CIRCUMSTANCES OF THE OFFENCE
7. The defendant was apprehended by police while carrying a bag which contained 40 small plastic bags containing marijuana. Ten other similar bags were found nearby. When interviewed, the defendant claimed that the marijuana belonged to Talione, who had given him the bag to carry. He is to be sentenced as a knowing accessory.
8. The offender aged 30, is married with four children. He had led a troubled life and, but for a minor and irrelevant conviction, has no relevant record. He has skills as a barber. He is currently employed in that trade but receives only a small return for his work. His family and the Bishop of his church attest him to be of good character. The Court accepts that he became involved in this affair through his company with others. But the quantity of the narcotic shows his involvement, even as an accessory was in a commercial and illegal dealing.
9. He is entitled to a small benefit for his later plea of guilty, and the fact that he has served 10 days imprisonment.

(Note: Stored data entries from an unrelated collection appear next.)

Relaxed structures: P63/mmc BN(0001) on Pnma TaVO5(100)

14 cells of BN(0001) on 2 of TaVO5(100), with [10-10] along [011]; the film is strained by +3.0% and −1.5% in the plane and +0.7% along its normal. The learned potential PET-MAD placed the film on the substrate, for up to three pairs of terminations. DFT then relaxed up to 6 Å on each side of the interface, with the rest of the substrate held and the rest of the film rigid, and the same atoms of each slab alone.

The interface (84 B, 84 N, 80 O, 16 Ta and 16 V atoms), relaxed in r2SCAN+rVV10:
280
Lattice="5.5396 6.9512 0 -5.5396 6.9512 0 0 0 57.6" pbc="T T F"
O -1.376 6.663 6.977
O 4.163 6.663 6.977
V -1.396 7.246 8.436
V 4.144 7.246 8.436
O -2.844 8.257 8.634
O 2.696 8.257 8.634
O 0.03 1.33 8.662
O 0.03 8.281 8.662
O -1.394 5.915 9.604
O 4.145 5.915 9.604
Ta 1.382 2.151 9.741
Ta 1.382 9.102 9.741
O 2.738 3.493 10.146
O 2.738 10.444 10.146
O 0.051 3.513 10.164
O 0.051 10.465 10.164
Ta -1.387 4.487 10.899
Ta -1.387 11.439 10.899
O -4.147 8.057 11.244
O 1.392 8.057 11.244
O -2.8 5.681 11.894
O -0.01 5.71 11.903
O 2.74 5.681 11.894
O -0.01 12.662 11.903
V -4.164 6.563 12.212
V 1.376 6.563 12.212
O -1.388 3.55 12.682
O -1.388 10.501 12.682
O -4.155 7.129 13.806
O 1.385 7.129 13.806
V -1.385 3.281 14.391
V -1.385 10.232 14.391
O 0.007 2.395 14.779
O -2.777 9.346 14.779
O 0.007 9.347 14.779
O 2.763 9.347 14.779
O -1.385 4.744 15.275
O -1.385 11.695 15.275
Ta -4.155 8.05 15.535
Ta 1.385 8.05 15.535
O 0 0 16.228
O -2.77 6.951 16.228
O 0 6.951 16.228
O 2.77 6.951 16.228
Ta -1.385 5.852 16.922
Ta 4.155 5.852 16.922
O 1.385 2.207 17.181
O 1.385 9.158 17.181
O -2.763 4.556 17.677
O -0.007 4.556 17.677
O 2.777 4.556 17.677
O -0.007 11.507 17.677
V 1.385 3.67 18.066
V 1.385 10.622 18.066
O -1.385 6.773 18.651
O 4.155 6.773 18.651
O 1.385 3.298 19.749
O 1.385 10.249 19.749
V -1.385 7.146 20.334
V 4.155 7.146 20.334
O 0.007 1.08 20.722
O -2.777 8.031 20.722
O 0.007 8.031 20.722
O 2.763 8.031 20.722
O -1.385 5.682 21.218
O 4.155 5.682 21.218
Ta 1.385 2.377 21.478
Ta 1.385 9.328 21.478
O -2.77 3.476 22.171
O 0 3.476 22.171
O 2.77 3.476 22.171
O 0 10.427 22.171
Ta -1.385 4.574 22.865
Ta -1.385 11.526 22.865
O -4.155 8.22 23.124
O 1.385 8.22 23.124
O -2.763 5.871 23.62
O -0.007 5.871 23.62
O 2.777 5.871 23.62
O -0.007 12.822 23.62
V -4.155 6.756 24.009
V 1.385 6.756 24.009
O -1.385 3.653 24.594
O -1.385 10.605 24.594
O -4.158 7.063 25.708
O 1.383 7.056 25.709
V -1.523 3.113 26.193
V -1.518 10.062 26.193
O 2.526 9.367 26.441
O -3.013 9.375 26.451
O -0.282 2.078 26.563
O -0.283 9.019 26.554
O -1.393 4.619 27.143
O -1.373 11.565 27.146
Ta -4.22 8.007 27.483
Ta 1.322 7.998 27.481
O 0.027 6.87 28.25
O -2.676 7.158 28.174
O 2.866 7.153 28.171
O 0.029 13.823 28.252
Ta -1.476 5.684 28.636
Ta 4.073 5.68 28.638
O 1.188 2.459 28.789
O 1.188 9.416 28.771
O -2.986 4.889 29.53
O 2.552 4.891 29.52
V 1.202 3.831 29.907
O -0.313 4.761 29.853
V 1.205 10.771 29.906
O -0.312 11.706 29.86
O 1.407 10.172 31.344
O 1.399 3.263 31.359
N 0.265 6.12 33.943
N 2.64 7.115 33.942
N -0.525 1.158 33.963
B -1.055 2.494 33.979
B 1.32 3.484 33.99
N -0.131 3.638 33.986
B -3.034 3.981 33.991
N 2.244 4.633 33.983
B -0.658 4.972 33.963
N -2.109 5.128 33.961
B 1.716 5.967 33.958
B -2.637 6.464 33.966
N -4.088 6.617 33.967
B 4.091 6.963 33.957
B -0.261 7.458 33.961
N -1.712 7.611 33.959
B -4.613 7.956 33.984
B 2.11 8.452 33.966
N 0.66 8.605 33.98
B -2.243 8.947 33.99
N -3.691 9.099 34.021
N 3.035 9.597 33.982
B 0.133 9.942 33.997
N -1.317 10.093 33.985
N 1.056 11.089 34.027
B -1.847 11.429 33.979
B 0.528 12.421 33.988
N -0.923 12.577 33.963
B -0.526 1.199 37.244
N -1.056 2.534 37.243
N 1.318 3.527 37.245
B -0.132 3.68 37.243
N -3.033 4.024 37.245
B 2.243 4.673 37.243
N -0.658 5.017 37.242
B -2.109 5.17 37.243
N 1.716 6.01 37.24
B 0.266 6.163 37.241
N -2.638 6.505 37.243
B -4.088 6.66 37.245
N 4.09 7.003 37.241
B 2.639 7.157 37.241
N -0.265 7.499 37.242
B -1.715 7.652 37.244
N -4.616 7.996 37.245
N 2.11 8.492 37.242
B 0.659 8.645 37.243
N -2.242 8.989 37.246
B -3.692 9.143 37.244
B 3.034 9.639 37.243
N 0.132 9.982 37.246
B -1.318 10.135 37.246
B 1.057 11.128 37.245
N -1.847 11.472 37.244
N 0.528 12.464 37.245
B -0.923 12.618 37.244
N -0.503 1.113 40.525
B -1.031 2.449 40.527
B 1.343 3.442 40.527
N -0.107 3.595 40.525
B -3.009 3.938 40.527
N 2.267 4.588 40.525
B -0.635 4.931 40.527
N -2.085 5.085 40.525
B 1.739 5.924 40.527
N 0.289 6.078 40.525
B -2.614 6.421 40.527
N -4.064 6.574 40.525
B 4.113 6.917 40.527
N 2.663 7.071 40.525
B -0.24 7.414 40.527
N -1.69 7.567 40.525
B -4.592 7.91 40.527
B 2.135 8.407 40.527
N 0.684 8.56 40.525
B -2.218 8.903 40.527
N -3.668 9.057 40.525
N 3.058 9.553 40.525
B 0.156 9.896 40.527
N -1.294 10.05 40.525
N 1.08 11.043 40.525
B -1.822 11.386 40.527
B 0.552 12.379 40.527
N -0.898 12.532 40.525
B -0.505 1.116 43.786
N -1.033 2.452 43.785
N 1.341 3.445 43.785
B -0.109 3.599 43.786
N -3.011 3.941 43.785
B 2.265 4.592 43.786
N -0.637 4.934 43.785
B -2.088 5.088 43.786
N 1.737 5.928 43.785
B 0.286 6.081 43.786
N -2.616 6.424 43.785
B -4.066 6.578 43.786
N 4.111 6.921 43.785
B 2.66 7.074 43.786
N -0.242 7.417 43.785
B -1.692 7.571 43.786
N -4.594 7.914 43.785
N 2.133 8.41 43.785
B 0.682 8.564 43.786
N -2.22 8.907 43.785
B -3.671 9.06 43.786
B 3.056 9.557 43.786
N 0.154 9.9 43.785
B -1.296 10.053 43.786
B 1.078 11.046 43.786
N -1.824 11.389 43.785
N 0.55 12.382 43.785
B -0.901 12.536 43.786
N -0.499 1.108 47.161
B -1.027 2.444 47.162
B 1.347 3.437 47.162
N -0.103 3.591 47.161
B -3.005 3.934 47.162
N 2.271 4.584 47.161
B -0.631 4.927 47.162
N -2.082 5.08 47.161
B 1.743 5.92 47.162
N 0.292 6.073 47.161
B -2.61 6.416 47.162
N -4.06 6.57 47.161
B 4.117 6.913 47.162
N 2.667 7.066 47.161
B -0.236 7.409 47.162
N -1.686 7.563 47.161
B -4.588 7.906 47.162
B 2.138 8.402 47.162
N 0.688 8.556 47.161
B -2.214 8.899 47.162
N -3.664 9.052 47.161
N 3.062 9.549 47.161
B 0.16 9.892 47.162
N -1.29 10.045 47.161
N 1.084 11.038 47.161
B -1.818 11.381 47.162
B 0.556 12.374 47.162
N -0.895 12.528 47.161
B -0.494 1.137 50.523
N -1.023 2.473 50.524
N 1.352 3.466 50.524
B -0.099 3.62 50.523
N -3.001 3.962 50.524
B 2.276 4.613 50.523
N -0.627 4.955 50.524
B -2.077 5.109 50.523
N 1.747 5.949 50.524
B 0.297 6.103 50.523
N -2.605 6.445 50.524
B -4.055 6.599 50.523
N 4.121 6.941 50.524
B 2.671 7.096 50.523
N -0.231 7.438 50.524
B -1.681 7.592 50.523
N -4.584 7.935 50.524
N 2.143 8.431 50.524
B 0.693 8.585 50.523
N -2.21 8.928 50.524
B -3.66 9.082 50.523
B 3.067 9.578 50.523
N 0.165 9.921 50.524
B -1.286 10.075 50.523
B 1.088 11.068 50.523
N -1.814 11.41 50.524
N 0.56 12.403 50.524
B -0.89 12.557 50.523

The strained slab of P63/mmc BN(0001) alone (84 B and 84 N atoms), relaxed in r2SCAN+rVV10:
168
Lattice="5.5396 6.9512 0 -5.5396 6.9512 0 0 0 30.24" pbc="T T F"
N -0.503 1.146 6.759
B -1.03 2.482 6.759
B 1.344 3.475 6.759
N -0.107 3.629 6.759
B -3.009 3.971 6.759
N 2.267 4.622 6.759
B -0.635 4.965 6.759
N -2.085 5.118 6.759
B 1.739 5.958 6.759
N 0.289 6.112 6.759
B -2.613 6.454 6.759
N -4.064 6.608 6.759
B 4.114 6.951 6.759
N 2.663 7.105 6.759
B -0.239 7.447 6.759
N -1.69 7.601 6.759
B -4.592 7.943 6.759
B 2.135 8.44 6.759
N 0.684 8.594 6.759
B -2.218 8.937 6.759
N -3.668 9.091 6.759
N 3.058 9.587 6.759
B 0.157 9.93 6.759
N -1.294 10.084 6.759
N 1.08 11.077 6.759
B -1.822 11.419 6.759
B 0.552 12.412 6.759
N -0.898 12.566 6.759
B -0.508 1.18 10.102
N -1.037 2.516 10.101
N 1.337 3.509 10.101
B -0.113 3.662 10.102
N -3.015 4.005 10.101
B 2.262 4.655 10.102
N -0.641 4.998 10.101
B -2.091 5.152 10.102
N 1.733 5.991 10.101
B 0.283 6.145 10.102
N -2.62 6.488 10.101
B -4.069 6.641 10.102
N 4.107 6.985 10.101
B 2.657 7.138 10.102
N -0.246 7.481 10.101
B -1.695 7.634 10.102
N -4.598 7.977 10.101
N 2.128 8.474 10.101
B 0.679 8.627 10.102
N -2.224 8.97 10.101
B -3.674 9.124 10.102
B 3.053 9.62 10.102
N 0.15 9.963 10.101
B -1.3 10.117 10.102
B 1.074 11.11 10.102
N -1.828 11.453 10.101
N 0.546 12.446 10.101
B -0.904 12.599 10.102
N -0.511 1.169 13.483
B -1.04 2.504 13.484
B 1.334 3.498 13.484
N -0.116 3.651 13.483
B -3.018 3.994 13.484
N 2.258 4.644 13.483
B -0.644 4.987 13.484
N -2.094 5.141 13.483
B 1.73 5.98 13.484
N 0.28 6.134 13.483
B -2.622 6.477 13.484
N -4.073 6.63 13.483
B 4.104 6.973 13.484
N 2.654 7.127 13.483
B -0.248 7.47 13.484
N -1.698 7.623 13.483
B -4.601 7.966 13.484
B 2.126 8.463 13.484
N 0.676 8.616 13.483
B -2.227 8.959 13.484
N -3.677 9.113 13.483
N 3.05 9.609 13.483
B 0.147 9.952 13.484
N -1.303 10.106 13.483
N 1.071 11.099 13.483
B -1.831 11.442 13.484
B 0.543 12.435 13.484
N -0.907 12.588 13.483
B -0.514 1.172 16.744
N -1.042 2.508 16.743
N 1.332 3.501 16.743
B -0.118 3.655 16.744
N -3.02 3.997 16.743
B 2.256 4.648 16.744
N -0.646 4.99 16.743
B -2.096 5.144 16.744
N 1.728 5.984 16.743
B 0.278 6.137 16.744
N -2.624 6.48 16.743
B -4.075 6.634 16.744
N 4.102 6.977 16.743
B 2.652 7.13 16.744
N -0.25 7.473 16.743
B -1.701 7.627 16.744
N -4.603 7.97 16.743
N 2.124 8.466 16.743
B 0.673 8.62 16.744
N -2.229 8.963 16.743
B -3.679 9.116 16.744
B 3.047 9.613 16.744
N 0.145 9.956 16.743
B -1.305 10.109 16.744
B 1.069 11.102 16.744
N -1.833 11.445 16.743
N 0.541 12.438 16.743
B -0.909 12.592 16.744
N -0.508 1.164 20.119
B -1.036 2.5 20.12
B 1.339 3.493 20.12
N -0.112 3.647 20.119
B -3.014 3.99 20.12
N 2.262 4.64 20.119
B -0.64 4.983 20.12
N -2.09 5.136 20.119
B 1.734 5.976 20.12
N 0.284 6.129 20.119
B -2.618 6.472 20.12
N -4.069 6.626 20.119
B 4.108 6.969 20.12
N 2.658 7.122 20.119
B -0.244 7.465 20.12
N -1.695 7.619 20.119
B -4.597 7.962 20.12
B 2.13 8.458 20.12
N 0.679 8.612 20.119
B -2.223 8.955 20.12
N -3.673 9.108 20.119
N 3.054 9.605 20.119
B 0.151 9.948 20.12
N -1.299 10.101 20.119
N 1.075 11.094 20.119
B -1.827 11.437 20.12
B 0.547 12.43 20.12
N -0.903 12.584 20.119
B -0.503 1.193 23.481
N -1.031 2.529 23.481
N 1.343 3.522 23.481
B -0.107 3.676 23.481
N -3.01 4.018 23.481
B 2.267 4.669 23.481
N -0.636 5.011 23.481
B -2.086 5.165 23.481
N 1.739 6.005 23.481
B 0.288 6.159 23.481
N -2.614 6.501 23.481
B -4.064 6.655 23.481
N 4.113 6.997 23.481
B 2.663 7.151 23.481
N -0.24 7.494 23.481
B -1.69 7.648 23.481
N -4.592 7.991 23.481
N 2.134 8.487 23.481
B 0.684 8.641 23.481
N -2.218 8.984 23.481
B -3.668 9.138 23.481
B 3.058 9.634 23.481
N 0.156 9.977 23.481
B -1.294 10.131 23.481
B 1.08 11.124 23.481
N -1.823 11.466 23.481
N 0.552 12.459 23.481
B -0.899 12.613 23.481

10. The appropriate sentence is that of six (6) months imprisonment.
FUTURE CO-OPERATION
11. The Court was told that he would further provide assistance in the policing of drug distribution by giving evidence on the trial of his co-offender. Counsel stated that his client would give evidence against Talione. The Court explained that if he went back on his word, his sentence could be recalled. In other jurisdictions co-operation by the promise to give future evidence in relation to co-offenders is a significant mitigating factor warranting a substantial reduction in penalty (Malvaso v R. [1989] HCA 58; (1989) 168 CLR 227; Stanley (1998) 7 TAS R 257). Conversely, evidence of failure to co-operate as promised may be received on an appeal against sentence and the sentence can be reviewed in the light of that evidence. The basis for review is that the evidence was imposed on an erroneous assumption (Stanley (supra) and other cases cited therein, J [1992] SASC 3639; (1992) 59 SASR 145). That appeal can be heard, even if leave is sought out of time, especially if the discretion to admit the fresh evidence is 'necessary or expedient in the interests of justice' (Veen (No.2) [1988] HCA 14; (1988) 164 CLR 465; Wilson J at 490; Gammow J at 499). The alternate approach is the use of a bond or deferral of sentence as permitted by the Criminal Procedure Act 1972, section 113.
12. The defendant is entitled to the mitigating matter of future co-operation. His co-operation or lack thereof might be taken into account but with a future risk. That risk was pointed out by the Court and with that knowledge counsel for the defendant maintained future co-operation as a mitigating factor.
13. Accordingly the Court affords co-operation as a significant mitigating factor. The otherwise appropriate sentence of 6 months imprisonment ought to be discounted.
14. The resulting order is one pursuant to the Criminal Procedure Act 1972 section 113. Taking into account the time already served, a section 113 order will be made.
ORDERS
1) Alepea Satele is convicted of the offence of Possession of a Narcotic.
2) Alepea Satele is ordered to appear for sentence if called upon within the next 3 years and is to be of good behaviour during that period.